The investigation of structural, electronic, optical, and mechanical properties of RGaO3 (R = Ca, Mg) perovskites for optoelectronic applications: A DFT study

Abstract

A first-principles study intense on the density functional theory (DFT) is used to assess the structural, optical, mechanical and electrical properties of RGaO3 (R = Ca, Mg) perovskites. The influence of calcium gallate (CaGaO3) and magnesium gallate (MgGaO3) are explored on structural, optical, electrical and mechanical properties. The structural properties of such compounds are computed employing Perdew–Burke–Ernzerhof and generalized gradient approximation (PBE + GGA). The generalized gradient approximation proposed by Perdew, Burke and Ernzerhof approximation is used to compute the electronic bandgap, total and partial density of states (TDOS and PDOS). The indirect band gaps of CaGaO3 and MgGaO3 were intended to be 3.28 eV and 1.84 eV, correspondingly, showing that the both materials are semiconductors. The valence band is constituted by 4s-states of calcium atoms, 3s-states of magnesium atoms and 2p-states of oxygen atoms, as per the PDOS of the examined materials.
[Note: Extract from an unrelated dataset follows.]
# Learned estimates of DFT results

[ML-HSE06 hybrid DFT] Ca3Al2F12 [#230]: estimated band gap = 9.57 eV
[ML-HSE06 hybrid DFT] FeNb3(VO4)6 [R3]: estimated band gap = 3.44 eV
[ML-HSE06 hybrid DFT] Sc2GeSe4 [P63/mmc]: estimated band gap = 1.26 eV
[ML-HSE06 hybrid DFT] PdSb2O6 [P42/mnm]: estimated band gap = 1.39 eV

The mechanical properties of perovskites such as: ductility, elastic moduli, and elastic anisotropy, were evaluated and conferred. According to the results of these calculations, the elastic moduli of CaGaO3 has been increased. The estimated Pugh's and Poisson's ratios of CaGaO3 are 3.3472 and 0.3641. Additionally, the optical characteristics of the title compounds are estimated using the Kramer–Kroning relations. The materials' dielectric functions, optical conductivity, refractive index, absorption coefficient, extinction coefficient, reflectivity and energy loss function, are all computed as well. These findings demonstrate that CaGaO3 has better characteristics for usage in optoelectronic applications than MgGaO3.